Why Blackcurrant Feels So British

Blackcurrant is one of those flavours that lands differently if you grew up in Britain. It turns up in squash, boiled sweets, cough sweets, jelly, jam, and the kind of drink your gran made far too strong because measuring was apparently a personal insult. In Millions form, blackcurrant becomes sharper, chewier and more portable. The small pieces make the flavour feel constant rather than dramatic, which is probably why a 55g tube or bag can disappear with alarming efficiency. Nobody plans to eat that many. The hand simply keeps returning, like it has unfinished business.

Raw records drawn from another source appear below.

Simulation summary

PBE0@PBE run on B2NSb, sheet finished: ionization potential (IP) = 5.26 eV
r²SCAN+rVV10 run on HfSe6Sn2, sheet finished: ionization potential (IP) = 6.24 eV
HSE12s run on ordered GeSe0.5Te0.5, sheet (remark: doubtful) finished: ionization potential (IP) = 4.28 eV
r²SCAN run on ScSb3Se4Te2, sheet (remark: doubtful) finished: ionization potential (IP) = 5.86 eV
HSE06@PBE run on Se2SnZn, sheet, isotropic in-plane strain of +3.6% (remark: doubtful) finished: ionization potential (IP) = 5.91 eV
r²SCAN run on Sb2S3, sheet, +0.8% uniaxial strain along a shortest lattice vector finished: ionization potential (IP) = 5.69 eV
LDA run on ordered W0.5Mo0.5O3, sheet, isotropic in-plane strain of +1.6% (remark: doubtful) finished: ionization potential (IP) = 8.36 eV
r²SCAN run on ordered Hf0.25Zr0.25Ti0.5Se2, sheet, uniaxial ΔL/L0 = +0.5% along the in-plane direction orthogonal to a shortest lattice vector finished: ionization potential (IP) = 5.67 eV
Simulation summary

Na2Cd3Te4 [P-43m] by AM05 → electron band mass 0.11 mₑ
TiNiSi4 [R-3m, #166], [1-100] axis strained uniaxially by -4.5% by SevenNet-0 (machine-learned potential) → volume per atom 14.9 A^3/atom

Q: What does vdW-DF-cx give for LaRhP in I41md?
A: The D(E) averaged from about 0.2 eV below to about 0.2 eV above E<sub>F</sub> is 0.548 states/eV per atom.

{"compound": "monoclinic HZO (HfZrO4)", "space_group": "Pc", "system": "N interstitial, ferroelectric orthorhombic phase with alternating (001) planes of Hf and Zr, q = +2, S = 1/2, near-C1 symmetry", "method": "r2SCAN on HSE06 geometries", "total net spin on hafnium atoms [electrons]": 0.03, "total net spin on nitrogen atoms [electrons]": 0.56, "total net spin on oxygen atoms [electrons]": 0.41, "total net spin on zirconium atoms [electrons]": 0.00}
{"compound": "monoclinic hafnium oxide", "space_group": "P21/c", "system": "N interstitial neighboring the N interstitial, charge state -1, total spin 1/2, approximate point group Ci (-1)", "method": "r2SCAN on HSE06 geometries", "total net spin on hafnium atoms [electrons]": 0.20, "total net spin on nitrogen atoms [electrons]": 0.69, "total net spin on oxygen atoms [electrons]": 0.10}
{"compound": "zircon-type hafnium silicate", "system": "vacancy on the Si sublattice, q = -2, S = 1, approximate C2 symmetry", "method": "DD-PBE0 on HSE06 geometries", "remark": "this charge is never the stable one", "total net spin on hafnium atoms [electrons]": -0.02, "total net spin on oxygen atoms [electrons]": 2.00, "total net spin on silicon atoms [electrons]": 0.02}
1. clean (0001) facet of Co, reaction Ta(NMe2)5 → Ta(NMe2)4* + NMe2* (Ta(NMe2)5 = pentakis(dimethylamido)tantalum), 0.84 nm² cell, gas at 10 Pa: transition-state theory on r2SCAN+rVV10 (remark: this method missed its lab check on sticking probabilities; crowded by its periodic images; the product can fall back, so it assumes a further step that takes 1 s; with estimated vibrations) log10 of the net rate per site in s⁻¹, ignoring competing reactions (150 °C) -1.1, log10 of the net rate per site in s⁻¹, ignoring competing reactions (250 °C) -2.5, log10 of the net rate per site in s⁻¹, ignoring competing reactions (350 °C) -4.7, log10 of the net rate per site in s⁻¹, ignoring competing reactions (450 °C) -6.3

Calculated properties

Crystal & Case & Functional & Remark & Result \\
\hline
isolated system of one neutral bromine atom and one neutral hafnium atom & collision: head-on, energy: CM frame, electronic state: lowest found & scalar-relativistic LDA & not checked against measurements & classical turning point at 300 eV 0.910 Å; classical turning point at 1000 eV 0.674 Å; classical turning point at 3000 eV 0.4982 Å \\
isolated system of one neutral nickel atom and one neutral tin atom & collision: head-on, energy: CM frame, electronic state: lowest found & scalar-relativistic LDA & not checked against measurements & classical turning point at 1 eV 1.712 Å; classical turning point at 3 eV 1.654 Å; classical turning point at 10 eV 1.520 Å; classical turning point at 30 eV 1.333 Å; classical turning point at 100 eV 1.089 Å; classical turning point at 300 eV 0.855 Å \\
isolated neutral Na–Na atom pair & collision: head-on, energy: CM frame, electronic state: lowest found & scalar-relativistic LDA & not checked against measurements & classical turning point at 1000 eV 0.3267 Å; classical turning point at 3000 eV 0.1951 Å \\
isolated system of one neutral fluorine atom and one neutral argon atom & collision: head-on, energy: CM frame, electronic state: lowest found & scalar-relativistic CCSD(T) & not checked against measurements & classical turning point at 1000 eV 0.3593 Å; classical turning point at 3000 eV 0.2203 Å \\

NbMoSe4 (space group Pmma, No. 51), sheet, 4L
functional: PBE+rVV10L
remark: doubtful: the cell may not be fully relaxed
work function: 5.61 eV

PbTiCl6 (space group R3), sheet, 1 layer
functional: PBE+D3(BJ)
remark: doubtful
electron affinity: 5.53 eV

Ni2ZnGa (space group P4/mmm), (110) surface, 10.1 Å film
functional: DFT (r2SCAN)
work function: 4.82 eV

cadmium telluride, (10-10) film, around 12 Å in thickness
functional: HSE06@PBE
theoretical band gap: 1.96 eV

HfWN2 (space group P-6m2, No. 187), C substituting for N, 1 of 18 replaced
functional: DFT (r2SCAN)
substitution energy: 0.65 eV

Li8HfO6 (space group R-3), N substituting for O, 8.33% N
functional: r2SCAN+rVV10
net spin moment of the cell: 1 μB
largest spin moment on one atom: 0.545 μB

Ge2Bi2Se5 (space group P-3m1, No. 164), sheet, 2L
functional: DFT (LDA)
electron affinity: 5.12 eV

SiGeC2 (space group P4/mmm), (110) surface, 6.4 Å film
functional: DFT (PBE)
work function: 4.45 eV

tellurium-I (0001), t_film = 4.0 Å
functional: DFT (PBE)
work function: 4.14 eV
experiment: Te (P3121): work function 4.73 eV (thermal work function)

ordered Sc0.5Al0.5N (11-20) (space group P3m1, No. 156), t_film = 10.0 Å
functional: hybrid DFT (HSE06)
ionization energy: 4.94 eV

SnGe4STe4 (space group P1), neutral H interstitial, 30-atom cell, from the pure elements
functional: DFT (r2SCAN)
remark: doubtful: it includes the strain energy of another functional's geometry
formation energy: 1.24 eV

LaYO3 (space group P3m1)
functional: HSE06@PBE
theoretical widest gap near the Fermi level: 5.862 eV
theoretical gap between filled and empty levels: 5.862 eV

Cd2GeSiO6 (space group R3)
functional: r2SCAN+rVV10
theoretical widest gap near the Fermi level: 2.769 eV
theoretical gap between filled and empty levels: 2.769 eV

B2 HfOs (110), t_film = 9.1 Å
functional: DFT (PBEsol)
work function: 4.62 eV

AlIn2Ga9Se12 (space group P31m)
functional: PET-OMAD-S+D3(BJ) (machine-learned potential)
volume: 23.7 Å³ per atom

Si2CGe (010) (space group Cm, No. 8), t_film = 3.4 Å
functional: DFT (PBE)
surface energy: 0.70 J/m²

DFT results

With HSE06 hybrid DFT, we obtain for Ti₂N₂S (space group Cmc2₁, orthorhombic) a theoretical band gap of 2.1 eV.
r2SCAN+rVV10 gives K₂PbBi₂ [C2/m] a calculated smallest valence-to-conduction band separation at the same k-point of 0.27 eV and a calculated band gap with SOC of 0.00 eV.
HSE06 gives CeMnAsO [P4/nmm] a calculated smallest valence-to-conduction band separation at the same k-point of 1.69 eV.
HSE06 gives Rb₂MgBe₂Se₄ [C2/m] a calculated smallest valence-to-conduction band separation at the same k-point of 3.53 eV and a calculated band gap with SOC of 3.53 eV.
HSE06 gives LaSnF7 [P21] a calculated smallest valence-to-conduction band separation at the same k-point of 7.77 eV, a calculated band gap with SOC of 7.77 eV and a calculated smallest direct gap including spin–orbit coupling (SOC) of 7.77 eV.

At the r2SCAN level, LuCuAsO in P4/nmm shows a calculated band gap of 0.00 eV.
* orthorhombic Au2O7Se2 in Pba2, S on the O site, lattice site 2a (0 0 0.69), host decomposition products as atomic reservoirs: r2SCAN+rVV10 with HSE06 band edges (remark: further charges may be stable) formation energy with Fermi level at valence band top (charge +2) 3.67 eV, formation energy with Fermi level at valence band top (charge 0) 4.80 eV
* monoclinic rubidium diuranate in P21/c, (001) facet, terminated by half a layer of O over O and O: DFT (r2SCAN) outer atoms move out from slab middle (O) -0.53 Å
* rhombohedral rhodium trifluoride in R-3c, F vacancy: hybrid DFT (HSE06) transition level above valence band (+1/0) 0.89 eV, transition level below conduction band (+1/0) 2.25 eV, transition level above valence band (0/-1) 2.11 eV, transition level below conduction band (0/-1) 1.04 eV
* MgSnP2 in I-42d: DFT (r2SCAN) nearest neighbours (Sn–P) 2.52 Å, nearest neighbours (Mg–P) 2.55 Å
* α-alumina in R-3c, Hf on the Al site: DFT (r2SCAN) (remark: some electrons of Hf_Al(-2) may be the host's own) transition level above valence band (-1/-2) 7.19 eV
* Ba4Ti3O10 in I4/mmm, (001) surface, ending in BaO over TiO2: DFT (r2SCAN) surface energy 0.39 J/m2
* orthorhombic Al4GaSb5 in Imm2, (110) facet, terminated by half a layer of Ga over Sb: r2SCAN+rVV10 empty surface states below conduction bottom 0.59 eV, tensile surface stress averaged over directions 1.5 N/m
* tetragonal CdSe4Zn3 in P-4m2, native Zn interstitial: hybrid DFT (HSE06) (remark: further charges may be stable) transition level above valence band (+2/0) 1.88 eV, transition level below conduction band (+2/0) 0.23 eV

{"formula": "monoclinic V2GeAs", "sg": "P21/m, monoclinic", "xc": "r²SCAN", "elastic shear modulus [GPa]": 74, "elastic modulus [GPa]": 174}
{"formula": "TaIr2", "sg": "I41/amd", "xc": "r²SCAN", "elastic shear modulus [GPa]": 148, "elastic modulus [GPa]": 385}
{"formula": "TcAs4", "sg": "P-1", "xc": "HSE", "formation energy [eV atom⁻¹]": -0.25}
{"formula": "monoclinic MoCoPt2", "sg": "P21/m, monoclinic", "xc": "r²SCAN", "highest magnetic moment on any atom [μ_B]": 1.81, "volume magnetization μ0M [T]": 0.00, "Fermi-level spin polarization magnitude [%]": 0.00, "magnetic energy difference ΔE = E_other − EFM (lowest-energy other order) [meV per magnetic atom]": -51}
{"formula": "orthorhombic CrSn2O6", "sg": "Pca21, orthorhombic", "xc": "r²SCAN+U+rVV10", "remark": "the magnetic order is undecided", "highest magnetic moment on any atom [μ_B]": 2.07, "volume magnetization μ0M [T]": 0.24, "Fermi-level spin polarization magnitude [%]": 100, "magnetic energy difference ΔE = E_other − EFM (lowest-energy other order) [meV per magnetic atom]": 0.0}
{"formula": "orthorhombic Mn(BF4)2", "sg": "Pnma, orthorhombic", "xc": "r²SCAN+U", "maximum spin polarization of the current over all directions [%]": 0.00, "maximal altermagnetic spin-splitting energy [eV]": 0.00, "mean altermagnetic spin-splitting energy ⟨ΔE⟩ [eV]": 0.000, "energy gain of the most stable altermagnetic configuration over the lowest non-altermagnetic one [meV per magnetic atom]": -0.2}
{"formula": "hexagonal Zn2AuInO4", "sg": "P-6m2, hexagonal", "xc": "r²SCAN", "formation energy [eV atom⁻¹]": -1.41}
{"formula": "Ca2Gd2O5", "sg": "P63/mmc", "xc": "r²SCAN", "crystal density [g/cm3]": 5.24, "formation energy ΔEcp relative to the most competing phases [meV/atom]": 139, "crystal binding energy relative to isolated atoms [eV atom⁻¹]": 6.29}
{"formula": "triclinic K8MnGa4Al3O16(OH)4", "sg": "P1, triclinic", "xc": "r²SCAN", "formation energy [eV atom⁻¹]": -2.04}
{"formula": "monoclinic Li2YMn2Zr2N6H", "sg": "Cm, monoclinic", "xc": "r²SCAN", "highest magnetic moment on any atom [μ_B]": 3.51, "volume magnetization μ0M [T]": 0.00, "magnetic energy difference ΔE = E_other − EFM (lowest-energy other order) [meV per magnetic atom]": -309}
{"formula": "cubic KNa2P", "sg": "Fm-3m, cubic", "case": "(100) surface", "xc": "r²SCAN", "surface energy [J/m²]": 0.42}
{"formula": "FeNb4Te4", "sg": "P4/mcc", "xc": "r²SCAN", "remark": "the magnetic order is undecided", "net magnetization [μB/atom]": 0.00}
## Sc₄In₃N₇ (R3)
PBEsol results
ΔE_f: -1.1 eV atom⁻¹

## Y₂Pt₃CuGa₄ (P-4m2), neutral Cu_Pt (5-fold site), 30-atom cell, from the pure elements
PBEsol results
remark: doubtful: it relaxed to a cell whose proportions differ from the given one's by over 8%
defect formation enthalpy ΔH_f: 1.3 eV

First-principles data

F on C's site next to a vacancy of C in 4H-SiC in P63mc (4H polytype, charge 0, spin 1/2, on the quasi-cubic site of C and the quasi-cubic site of C, about C1 symmetry, nucleus: F with 2 Si at 1.80 to 1.86 Å, part of the defect, 2.57 Å from the atom with the most spin) was studied in hybrid DFT (HSE06), where its net spin on the atom (in its Voronoi cell) equals 0.101 electrons, its net s spin on the atom (in its PAW sphere) equals 0.012 electrons and its net p spin on the atom (in its PAW sphere) equals 0.017 electrons.
A nearest-neighbor Pd_{Si}–H_{i} pair in diamond cubic elemental silicon (charge 0, spin 1/2, about C1 symmetry, nucleus: Si with 1 H at 1.70 Å, 3 Si at 2.32 to 2.37 Å and 1 Pd at 2.44 Å, 4.04 Å from the atom with the most spin) was studied in DD-PBE0 on HSE06 geometries, where its net spin on the atom (in its Voronoi cell) equals 0.080 electrons.
A nearest-neighbor N_{O}–Si_{Hf} pair in monoclinic hafnium(IV) oxide (charge +2, spin 1/2, on the O site with 3 Hf at a mean 2.08 Å, about C1 symmetry, nucleus: Si with 4 O at 1.71 to 1.78 Å and 1 N at 1.82 Å, part of the defect, 1.82 Å from the atom with the most spin) was studied in hybrid DFT (HSE06), where its net spin on the atom (in its Voronoi cell) equals -0.003 electrons, its net s spin on the atom (in its PAW sphere) equals -0.003 electrons, its net p spin on the atom (in its PAW sphere) equals -0.005 electrons and its net d spin on the atom (in its PAW sphere) equals 0.002 electrons.
A vacancy of Si next to interstitial O in β-Si3N4 in P63/m (charge -3, spin 1/2, about Cs symmetry, nucleus: Si with 4 N at 1.72 to 1.74 Å, 4.1 Å from the atom with the most spin, mean of 2 alike) was studied in r2SCAN on HSE06 geometries, where its net spin on the atom (in its Voronoi cell) equals 0.001 electrons.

Zr2Ir (Fd-3m) by DFT-r2SCAN → volumetric mass density 10.19 g/cm³, decomposition energy (negative if stable) 71 meV per atom, crystal binding energy relative to isolated atoms 6.86 eV per atom, DOS at the Fermi level 1.03 per eV per atom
First-principles data

Task: estimate the DFT-r2SCAN result for Rb4Mg3H10 (I4/mmm).
Answer: mean electron mass 0.71 electron masses

Task: estimate the DFT-r2SCAN result for GaMg4 (Imma, orthorhombic).
Answer: interband ε2 (0.5 eV) 145, interband ε2 (0.75 eV) 86, interband ε2 (1 eV) 68, interband ε2 (1.25 eV) 60, interband ε2 (1.5 eV) 45 and interband ε2 (2 eV) 21

Task: estimate the DFT-r2SCAN result for CaInNi (Pnma, orthorhombic).
Answer: nearest neighbours (Ni–In) 2.68 Å and nearest neighbours (Ca–Ni) 3.01 Å

Q: What does DFT-r2SCAN give for Hf3In2PdPt2Zn (Amm2, orthorhombic)?
A: The reflectance (450 nm) is 53 %, the reflectance (550 nm) is 53 %, the reflectance (633 nm) is 55 % and the reflectance (650 nm) is 54 %.

Q: What does DFT-r2SCAN give for Li6NaO6Sb (R-3m, rhombohedral)?
A: The hole mass (in the ab plane) is 1.4 m_e and the hole mass (along c) is 4.9 m_e.

Task: estimate the DFT-r2SCAN result for CaYbFeN2 (C2/m).
Answer: net moment 0.00 μB per atom

Q: What does DFT-r2SCAN give for Ge2InNaO6 (C2/c, monoclinic)?
A: The mean Bader basin volume (Na) is 8.5 Å³, the mean Bader basin volume (In) is 11.5 Å³, the mean Bader basin volume (Ge) is 7.7 Å³ and the mean Bader basin volume (O) is 15.1 Å³.

Q: What does r²SCAN+rVV10 give for C8H2ClIN2S2Se2 (Pc, monoclinic)?
A: The quadrupole coupling size (Cl) is 74.0 MHz and the highest NQR line (Cl) is 37.1 MHz.

Task: estimate the r²SCAN+U result for AgCl6CrLi2 (R3, rhombohedral).
Answer: effective density of valence states at 300 K 5.3e+20 per cm³, distance to the next valence band of its spin 0.03 eV and distance to the valence top of the other spin 0.07 eV

Q: What does DFT-r2SCAN give for AgLa2Rh3Sb4 (P-4m2, tetragonal)?
A: The electrons per atom (filled shells, Ag 4d) is 9.8, the band centre from the Fermi level (filled shells, Ag 4d) is -5.50 eV, the electrons per atom (filled shells, Sb 5s) is 1.5, the band centre from the Fermi level (filled shells, Sb 5s) is -10.10 eV, the electrons per atom (filled shells, Sb 5p) is 3.4 and the band centre from the Fermi level (filled shells, Sb 5p) is -3.66 eV.

Q: What does DFT-r2SCAN give for CoGaRuTa (F-43m, cubic)?
A: The colour CIELAB (L*) is 74, the colour CIELAB (a*) is 0.00, the colour CIELAB (b*) is -3 and the colour CIELAB (C*) is 3.

Task: estimate the DFT-r2SCAN result for Fe2InSc8 (Imm2, orthorhombic).
Answer: electrons per atom (filled shells, Sc 3d) 1.9, band centre from the Fermi level (filled shells, Sc 3d) -1.16 eV, electrons per atom (filled shells, Fe 3d) 6.9, band centre from the Fermi level (filled shells, Fe 3d) -1.79 eV, electrons per atom (filled shells, In 5s) 1.3 and band centre from the Fermi level (filled shells, In 5s) -6.17 eV

Q: What does DFT-r2SCAN give for PdSi3Sr2 (P6/mmm, hexagonal)?
A: The unscreened plasma energy of free electrons is 2.98 eV, the lowest plasmon is 13.31 eV, the sunlight absorbed by an opaque piece is 57 %, the daylight through a 10 nm film is 39 %, the width of hyperbolic range is 0.00 eV and the mean interband ε2 from 800 to 2500 nm is 17.

Task: estimate the DFT-r2SCAN result for Ni6AuZn2 (C2/m).
Answer: volume 11.8 Å³ per atom

Q: What does DFT-r2SCAN give for CrIn5Sr (P4/mmm, tetragonal)?
A: The theoretical band gap is 0.00 eV.

Task: estimate the DFT-r2SCAN result for Sc4SnCBi (Cmcm).
Answer: unscreened plasma energy of free electrons 2.13 eV, least unscreened plasma energy over polarisations 2.01 eV, lowest plasmon 14.96 eV, sunlight absorbed by an opaque piece 55 %, daylight through a 10 nm film 29 % and width of hyperbolic range 0.00 eV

Computed values

| formula | symmetry | method | DOS at the Fermi level [per eV per atom] |
|---|---|---|---|
| Ag6 Au8 Pt1 | R-3 | r2SCAN | 0.27 |
| Lu2Fe3Si5 | P4/mnc | r2SCAN | 0.32 |
| Nb2 Ta4 W3 | P-3m1 | r2SCAN | 0.93 |
| Al8 Mg3 Sr3 | Immm | r2SCAN | 0.28 |
| Al1 Mg3 Pd3 | R-3m | r2SCAN | 0.43 |
| Au1 Ge1 Te4 | C2/m | r2SCAN+rVV10 | 0.48 |
| Co6 Ti5 Zr1 | Cmmm | r2SCAN | 0.57 |
| CaCu6Sn2 | P4/mmm | r2SCAN | 0.33 |
| Co12 Nd2 P7 | P-6 | r2SCAN | 0.38 |
| Mn1 Pt3 | I4/mmm | r2SCAN | 0.63 |
| Al2 Ca1 Ir1 | Cmcm | r2SCAN | 0.43 |
| Np1 Pt5 Si1 | P4/mmm | r2SCAN | 0.41 |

Pick and Mix Without the Plastic Scoop

Millions fit neatly into the later British sweetshop landscape, the one with branded packets sitting alongside loose pick and mix, newsagent shelves, cinema counters and corner shops after school. They are not quite old-fashioned boiled sweets and not quite gummy sweets either. They occupy their own little category: tiny chewy sweets that make sharing look easy until someone starts pouring them directly into their mouth. Blackcurrant, in particular, has that familiar UK flavour profile that many Canadian sweets do not quite copy. It is darker, fruitier, and a bit more schoolbag than soda fountain.

The Packet That Travels Well

For British expats in Canada, Millions Blackcurrant is less about grand heritage and more about recognition. It is the kind of thing that might have sat beside a comic, a bottle of pop, or a packet of crisps on a Saturday afternoon. It also travels well in memory because the format is so specific: lots of tiny chewy bits, a strong fruit flavour, and the faint risk of finding one stuck somewhere it should not be. That is not romance in the traditional sense, but British grocery nostalgia has always had room for the slightly inconvenient.

A Small Purple Sign-Off

Millions Blackcurrant does not need a grand origin legend to earn its place. Its story is really the story of a Scottish-made sweet brand that became part of the modern British confectionery shelf, especially for people who remember sweets as something bought with coins, argued over with siblings, or posted in parcels from home. In Canada, that sort of familiarity can do a lot of work. The Great British Shop keeps it in the mix for exactly those small, purple, chewy moments of recognition.